To the little boy named Miguel…
On Friday afternoon, after being given the freedom to roam around the city, Emily and I took a stroll near the heart of Leon. While in need of some cool air, we sat in a café, unaware of who was about to take a stroll through the depths of our souls.
A little boy named Miguel walked through the doors, and directly towards our table, wearing a disheveled white t-shirt, and blue pants, with grime on his face, hands and arms. He asked if we wanted to buy his square shaped candy, and took a seat right beside me. After asking some intrusive questions that caused me to distrust his intentions, his big brown eyes frowned, as he observed the glass window of the pastry counter. I told Emily, “I think he’s hungry.” She took the initiative to buy him a snack of his choice after confirming that hunger was truly lingering in his stomach. As he sat down to eat his strawberry cheesecake, I started thinking about his future. It was a great deed to give the hungry little boy named Miguel something to munch on, but I still felt unsettled, questioning this action as permissible or problematic. I thought to myself, “Today he can look into the eyes of a stranger and get what he wants because he is a child. But tomorrow and his later days, will he have that same option? If not, how will he get by in this world?” So to the little boy named Miguel, who stole my heart, this is for you…
I beg you to not think that I did not see your small frame enter through the doors of the café. I saw you, I really did and I am truly apologetic if the energy that you felt from me seemed to be confusing. You see, I have been taught to look beyond you and not recognize who you are. I have been taught that when a stranger is on the street asking for money, I should not condone these actions. But my reality is, you are not a stranger. Yes, it is true that I do not know you and your story, but in this world, whom do we really know? Countless times, I have sat next to classmates in seemingly your same position. A position that forces you to leave from school and go to the street desiring to seek out attention from anyone willing to give it. I looked at you, but never into your eyes, selfishly afraid of the life that I may give you from this connection, and selfishly afraid that you will see our contact as permission to enter my life forever.
When you sat beside me, and slowly ate your cheesecake, I questioned what life has in store for you. I know that you told me that you attend school every day and I was pleased to receive this information. I know that you demonstrated your intelligence by recounting all that which you have learned that day. But I wondered, “Is that enough?” By you attending school, will that ever change your standard of living? Will you ever not have to work through the wild geography of the streets begging for a one-sided connection? I wanted to feed you too. I really did. But, I would never know for sure, if by my feeding you, I’d be creating a system of dependency that would further entrap you in a cycle of poverty.
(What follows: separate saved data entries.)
# Properties predicted by machine learning for known or invented materials (not first-principles results)

ML-r²SCAN run on LaNi2Ge (P63/mmc) finished: ρλ product along the best axis = 9.4 ×10⁻¹⁶ Ω m²
ML-r²SCAN run on Zr2Cu3Ga4 (Cmce) finished: electronic DOS at the Fermi energy = 0.357 per eV per atom
ML-r²SCAN run on CaAu2Ga5 (C2/m) finished: Im ε_inter at ħω = 1.25 eV = 42.2
ML-r²SCAN run on AgLi2AsO4 (Pmn21) finished: strongest infrared line wavenumber = 750 cm^-1
ML-r²SCAN run on Sn3MgTa2O9 (P-3m1) finished: in-plane (ab) hole effective mass = 0.91 m0
ML-r²SCAN run on MgTa3S6 (P6322) finished: Im ε_inter at ħω = 1.5 eV = 0.314
ML-r²SCAN run on V5Si (Cmmm) finished: shear wave velocity = 3.46 km/s
ML-r²SCAN run on Au3Al (P4/mmm) finished: 33 component of the elastic stiffness tensor in Voigt notation = 168 GPa
ML-r²SCAN run on Sr9Zn4Ga3Sn13Ir6 (Immm) finished: ⟨ε2^inter⟩ (800–2500 nm) = 27.0
ML-r²SCAN run on MnPdP4 (P2/m) finished: cohesive energy including spin-orbit coupling = 3.91 eV atom⁻¹
ML-r²SCAN+rVV10 with HSE06 band edges run on BN(100) (F-43m) on InF3(01-12) (R-3c) finished: conduction band offset (film relative to the substrate) = 3.48 eV
ML-r²SCAN shifted to the HSE06 gap run on Rb2Ni3Se4 (Fmmm) finished: long-wavelength birefringence = 0.183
junction between ZnS1−xTex (x = 0.75) and CdxMg1−xSe (x = 0.75) on a (001) CdS0.5625Se0.4375 substrate | ML-HSE06 with spin–orbit coupling (remark: this method failed a lab check) | ΔE_v (ZnS0.25Te0.75 relative to Cd0.75Mg0.25Se): 0.9 eV
(100)-oriented ScS2 surface (No. 14) | ML-r²SCAN+rVV10 | IP: 6.1 eV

ML estimates for possibly hypothetical materials:

[ML-r2SCAN] intermetallic MnIr6Ga6 [#191], iridium–manganese anti-site defect pair, charge: 0: site-exchange energy for two neighboring atoms = 0.99 eV
[ML-r2SCAN] Ce5Fe2Co3B20 [P-3m1], (0001) surface: work function φ = 3.53 eV
[ML-r²SCAN+rVV10] InAs(111)A [F-43m]/HfSe3(001) [P2_1/m] junction, coincidence cell 2 (remark: this method failed a lab check): separation work = 0.38 J/m2
[ML-r2SCAN] a-Co57Si15B28 (remark: a learned potential made the glass): formation energy = -0.10 eV per atom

{"formula": "Rb5Sb2Br12", "sg": "Fdd2, No. 43", "xc": "ML-r2SCAN+rVV10", "cohesive energy with spin-orbit coupling [eV/atom]": 2.70}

ML-r²SCAN+rVV10 with HSE06 band edges gives Im-3m K(110) on P63mc CdBr2(0001) [4H polytype] (remark: this method failed a lab check) a Schottky barrier to the conduction band of -0.01 eV. ML-r²SCAN+rVV10 with HSE06 band edges gives Pm-3m LaB6(111) on Fm-3m BaTe(100) (remark: this method failed a lab check) a Schottky barrier to the conduction band of 0.71 eV. ML-r²SCAN+rVV10 with HSE06 band edges gives I4/mcm Ta2B(211) on F-43m SiC(110) (remark: this method failed a lab check) a Schottky barrier to the conduction band of 0.49 eV. ML-r²SCAN+rVV10 with HSE06 band edges gives the tetragonal Ti$_{4}$O$_{5}$(100)/cubic CaO(100) contact, coincidence cell 2 (remark: this method failed a lab check) a Schottky barrier to the conduction band of 1.17 eV. ML-r²SCAN+rVV10 with HSE06 band edges gives the L12-ordered CuAu$_{3}$(110)/cubic CaO(100) contact (remark: this method failed a lab check) a Schottky barrier to the conduction band of 2.60 eV. ML-r²SCAN+rVV10 with HSE06 band edges predicts that the rutile-type IrO$_{2}$(101)/cubic CdF$_{2}$(111) contact (remark: this method failed a lab check) has a Schottky barrier to the conduction band of 0.60 eV. ML-r²SCAN+rVV10 with HSE06 band edges predicts that the hexagonal NdGa$_{2}$(10$\bar{1}$2)/rhombohedral AgInO$_{2}$(01$\bar{1}$2) contact (remark: this method failed a lab check; 4f levels left out) has a Schottky barrier to the conduction band of -0.25 eV. ML-r²SCAN+rVV10 with HSE06 band edges predicts that the cubic TaC(100)/orthorhombic YFeO$_{3}$(001) contact (remark: this method failed a lab check) has a Schottky barrier to the conduction band of 1.00 eV. ML-r²SCAN+rVV10 with HSE06 band edges predicts that the tetragonal TiAlN$_{2}$(001) [rock salt (100)]/cubic BeSe(110) contact (remark: this method failed a lab check) has a Schottky barrier to the conduction band of 0.73 eV. ML-r²SCAN+rVV10 with HSE06 band edges predicts that the TaN(10$\bar{1}$0) [P$\bar{6}$2m]/β-Li$_{3}$Sb(110) contact, coincidence cell 2 (remark: this method failed a lab check) has a Schottky barrier to the conduction band of 0.59 eV. ML-r²SCAN+rVV10 with HSE06 band edges predicts that Pm-3m RuAl(110) on P63/mmc WS2(0001) (remark: this method failed a lab check) has a Schottky barrier to the conduction band of 0.68 eV. ML-r²SCAN+rVV10 with HSE06 band edges predicts that the cubic CoSi$_{2}$(111)/cubic SrO(100) contact (remark: this method failed a lab check) has a Schottky barrier to the conduction band of 1.90 eV.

Estimates, from a fitted model

Table. ML-estimated melting point T_m [K].
NaZrSeN: 1694
K8SnO6: 1147
RbAlH4: 504
CaVF7: 684
Li7In2: 709
FeSnZn: 985
SbGa2: 532
GeSO4: 639
NdTmO3: 2465
AlCdInTe4: 1120
LuAu3: 1664
YRu2: 2009
Lu3FeO6: 2240
RbAlI4: 602
HgHo2Se4: 1609
BiBAu6O12: 1011
Ag3S3N: 695
TcAgS4: 1021
SOF2: 164
AsO: 645
Nb3S8: 1340
CaPb: 1266
MoAgAs [Pnma]: 1315
AlC: 2133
# ML estimates (not simulated directly)

[ML-r2SCAN+rVV10 with HSE06 band edges] F-43m ZnTe(110) on F-43m ZrCoBi(110): valence offset (film less substrate) = -0.72 eV
[ML-r2SCAN+U, with HSE06's ε∞] FeInV₂O₈ in P1̄: static permittivity = 15.3
[ML-DFT-r2SCAN] Mo2FePt3 in P4/mmm, (110) surface: surface energy = 2.39 J/m²
[ML-r2SCAN+rVV10] amorphous Lu30In13Se31Te26 (remark: a learned potential made the glass): formation energy = -1.14 eV/atom
[ML-DFT-r2SCAN] HfVAl₂ in P4/mmm, (112) surface plane: work function = 4.20 eV
[ML-r2SCAN with HSE06's shift] amorphous Al₀.₉₃B₀.₀₄Zr₀.₀₃O₁.₅₁₅ (remark: a learned potential made the glass; this method failed a lab check): predicted Tauc gap = 5.73 eV
[ML-r2SCAN+rVV10] Mg₃HgS₄ in C2/c: mean linear thermal expansion at 300 K = 9.1 ppm/K
[ML-DFT-r2SCAN] Rb₁₆CaZn₄P₈ in R3̄m, temperature: 300: mean lattice thermal conductivity with one isotope of each element at 300 K by the Boltzmann equation in r2SCAN = 0.48 W/(m K)
[ML-r2SCAN+rVV10] amorphous Al₀.₁₄Ge₀.₆₃S₀.₂₃ (remark: a learned potential made the glass): density = 4.25 g/cm³
[ML-r2SCAN with HSE06 band edges] BaSi₂ in Pnma, point defect Sc_{Si}, at the defect's most favorable μ limit (remark: further charges may be stable): formation energy with Fermi level in mid gap = 2.22 eV
[ML-DFT-r2SCAN] Sc₂₁AgTe₁₀ in R3̄, (101̄1) surface plane: surface energy = 0.89 J/m²
[ML-DFT-r2SCAN] amorphous Co₀.₉₂P₀.₀₈ (remark: a learned potential made the glass; the modulus is about 15% above a fully relaxed glass's): Young's modulus = 157 GPa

ML-RPBE predicts that the (001) surface of Ca2Cu6Sb (space group C2/m) has an adsorption energy of CO calculated with the RPBE functional of -0.74 eV.
ML-r²SCAN gives Ce5Cd5Cu3Pd2 (space group P-62m) a plasma frequency ωp of 2.46 eV.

# Approximate values from a learned model for materials that may not exist (not first-principles results)

formula & space group & theory & result \\
\hline
NaCoAs & P4/nmm & ML-r2SCAN meta-GGA & unscreened plasma frequency 3.06 eV \\
CoNbS$_{2}$ & P2$_{1}$/c & ML-r2SCAN meta-GGA & unscreened plasma frequency 0.49 eV \\
ordered Hf$_{0.5}$Zr$_{0.5}$TaN$_{2}$ & P4/mmm & ML-r2SCAN meta-GGA & unscreened plasma frequency 8.97 eV \\
Ga$_{6}$Pt$_{2}$Au & P-3m1 & ML-r2SCAN meta-GGA & unscreened plasma frequency 6.81 eV \\
Y2Au6Be & Fm-3m & ML-r2SCAN meta-GGA & plasma energy ħω_p (r2SCAN) 5.64 eV \\
SrPb & Cmcm & ML-r2SCAN, from the Fermi surface & mean free-carrier plasma frequency ω$_{pl}$ 2.74 eV \\
Ni$_{2}$RhZn$_{6}$ & P-3m1 & ML-r2SCAN meta-GGA & unscreened plasma frequency 5.45 eV \\
La$_{6}$Pd$_{2}$Ir & P2$_{1}$/c & ML-r2SCAN meta-GGA & unscreened plasma frequency 1.76 eV \\
Sr$_{3}$Tb$_{2}$Cu$_{9}$Si$_{3}$Ir$_{3}$ & C2 & ML-r2SCAN meta-GGA & unscreened plasma frequency 2.65 eV \\
KSn$_{2}$Ge$_{3}$ & P2$_{1}$/m & ML-r2SCAN meta-GGA & unscreened plasma frequency 2.38 eV \\
Ti2Cu3 & I4/mmm & ML-r2SCAN meta-GGA & unscreened plasma frequency 2.84 eV \\
Ta$_{8}$Si$_{3}$Mo$_{4}$ & P-4m2 & ML-r2SCAN meta-GGA & unscreened plasma frequency 2.79 eV \\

ML-r²SCAN+rVV10 gives BaMg2Sb2(0001) with an AlP(110) overlayer (remark: this method failed a lab check) a work of separation (WoS) of 0.8 J m-2. ML-r²SCAN predicts that Mg4Mo6Se15 [Fmm2] has a K0 of 57 GPa. ML-r²SCAN with HSE06 band edges gives a film of WRh3 on 6H-SiC(000-1) (remark: this method failed a lab check) a Schottky barrier Φn of 1.0 eV. ML-HSE06 with spin–orbit coupling predicts that the InGaSb (In fraction 0.3125)/AlGaSb (Al fraction 0.6875) interface on a (001) GaSb substrate (remark: this method failed a lab check) has an electron barrier from In0.3125Ga0.6875Sb into Al0.6875Ga0.3125Sb of 0.6 eV.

| compound | method | valence band step from the substrate to the film [eV] |
|---|---|---|
| film of Immm K₂PtS₂ (001) on Fd3̄m MgAl₂O₄ (110) | ML-r²SCAN+rVV10 with HSE06 band edges | 3.67 |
1. SrCr3B4O12 in Immm: ML-r2SCAN+U largest sphere-integrated spin magnetic moment 2.34 μ_B
2. Cu3CoZnZr2Ba3 in P21/m: ML-DFT (r2SCAN) largest sphere-integrated spin magnetic moment 1.05 μ_B
3. FeCdI5 in Cmc21: ML-r2SCAN+U+rVV10 largest sphere-integrated spin magnetic moment 3.92 μ_B
4. CuSrAsO5H in Pnma: ML-r2SCAN+U largest sphere-integrated spin magnetic moment 0.70 μ_B
5. ScNiF5 in C2/c: ML-r2SCAN+U largest sphere-integrated spin magnetic moment 1.74 μ_B
6. Mn4Zr4Si7 in I4/mmm: ML-DFT (r2SCAN) largest sphere-integrated spin magnetic moment 2.43 μ_B
7. W4Ir3Ni4Nb in C2/m: ML-DFT (r2SCAN) largest sphere-integrated spin magnetic moment 0.37 μ_B
8. Pt5MnTi2Zr2 in P4/mmm: ML-DFT (r2SCAN) largest sphere-integrated spin magnetic moment 4.03 μ_B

Estimates, from a fitted model

# ML-estimated bulk modulus K [gigapascals]
Os$_{0.25}$Fe$_{0.75}$B$_2$: 273
ScSrSi$_4$N$_7$: 192
Al$_4$Y$_2$S$_9$: 68
Mn$_{2.43}$Fe$_{0.4512}$Cr$_{0.0188}$Ca$_{0.12}$Al$_{1.98}$Si$_3$O$_{12}$: 178
bismuth diselenide: 34.5
Al$_{0.62}$Ga$_{0.38}$PO$_4$ (C222$_1$, no. 20): 21.3
hafnium monosulfide: 154
Rh0.4Co0.6: 213
LaOs4Bi12: 81
B4Ir: 276
GePb$_2$O$_4$: 36.2
NiMnP: 131
Y$_{0.992}$La$_{0.008}$As$_{0.99}$S$_{0.01}$O$_4$: 141
Rh$_2$MgSe$_4$: 87
MgGa3: 55
Cu$_2$CdNaF$_7$: 58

{"formula": "Mn1 Nb1 Se4", "sg": "C2/m", "xc": "ML-r2SCAN+rVV10", "remark": "probably metallic, and in good metals electrons carry most of the heat", "minimal lattice thermal conductivity (k_min) [W m-1 K-1]": 0.494}
{"formula": "Ta1 Y7", "sg": "Fm-3m", "xc": "ML-r²SCAN", "remark": "probably metallic, and in good metals electrons carry most of the heat", "minimal lattice thermal conductivity (k_min) [W m-1 K-1]": 0.420}
{"formula": "Al1 K6 P3", "sg": "P-1", "xc": "ML-r²SCAN", "minimal lattice thermal conductivity (k_min) [W m-1 K-1]": 0.505}
{"formula": "Al3 Mg2 Pt1", "sg": "P63/mmc", "xc": "ML-r²SCAN", "remark": "probably metallic, and in good metals electrons carry most of the heat", "minimal lattice thermal conductivity (k_min) [W m-1 K-1]": 1.06}
{"formula": "Au6 Mg1 Sr2", "sg": "P-3m1", "xc": "ML-r²SCAN", "remark": "probably metallic, and in good metals electrons carry most of the heat", "minimal lattice thermal conductivity (k_min) [W m-1 K-1]": 0.366}
{"formula": "La11Zn5AgO6", "sg": "Cmcm", "xc": "ML-r²SCAN", "remark": "probably metallic, and in good metals electrons carry most of the heat", "minimal lattice thermal conductivity (k_min) [W m-1 K-1]": 0.593}
{"formula": "P2 Ru4 Si1 Te1", "sg": "Pmm2", "xc": "ML-r²SCAN", "remark": "probably metallic, and in good metals electrons carry most of the heat", "minimal lattice thermal conductivity (k_min) [W m-1 K-1]": 1.07}
{"formula": "Ba2MgTe3O12", "sg": "R-3m", "xc": "ML-r²SCAN", "minimal lattice thermal conductivity (k_min) [W m-1 K-1]": 1.11}
{"formula": "Mg1 Pt1 Zn11", "sg": "C2/m", "xc": "ML-r²SCAN", "remark": "probably metallic, and in good metals electrons carry most of the heat", "minimal lattice thermal conductivity (k_min) [W m-1 K-1]": 0.751}
{"formula": "ordered Cs0.875Rb0.125LiCa2O3", "sg": "Cmcm", "xc": "ML-r²SCAN", "minimal lattice thermal conductivity (k_min) [W m-1 K-1]": 0.95}
{"formula": "Fe2 I4 Sb12", "sg": "P21/c", "xc": "ML-r2SCAN+rVV10", "minimal lattice thermal conductivity (k_min) [W m-1 K-1]": 0.312}
{"formula": "Ga3 Mg2 Mn3 Te12 Zn4", "sg": "I-42m", "xc": "ML-r2SCAN+rVV10", "minimal lattice thermal conductivity (k_min) [W m-1 K-1]": 0.417}
{"formula": "LaPd2", "sg": "P63/mmc", "xc": "ML-r²SCAN", "remark": "probably metallic, and in good metals electrons carry most of the heat", "minimal lattice thermal conductivity (k_min) [W m-1 K-1]": 0.531}
{"formula": "Ba3 Cu4 Ga8 S12", "sg": "P3m1", "xc": "ML-r²SCAN", "minimal lattice thermal conductivity (k_min) [W m-1 K-1]": 0.717}
{"formula": "B1 Y2", "sg": "Cmcm", "xc": "ML-r²SCAN", "remark": "probably metallic, and in good metals electrons carry most of the heat", "minimal lattice thermal conductivity (k_min) [W m-1 K-1]": 0.730}
{"formula": "Ba1 Ge1 Si1", "sg": "Pnma", "xc": "ML-r²SCAN", "minimal lattice thermal conductivity (k_min) [W m-1 K-1]": 0.449}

Even though, I encourage all children to go and stay in school, I know that school is not beneficial to everyone. I know that every person’s life may take a different path. I pray that you find the words “knowledge is power” to be true because as you grow older, and learn more about yourself and your surrounding environment, the knowledge that you obtain will give you the strength to change your situation (if it is your desire to do so). You looked into our eyes and asked for support, which is one of the most courageous things a person could do. But please, now I am begging you, do not let your current situation hinder the light of your future. Please break the chains that keep dragging you back to the same five-block radius contained with tourists from around the world. I know that it is most definitely “easier said than done,” but you are only eight years old and though it may not feel this way now, the world is still yours.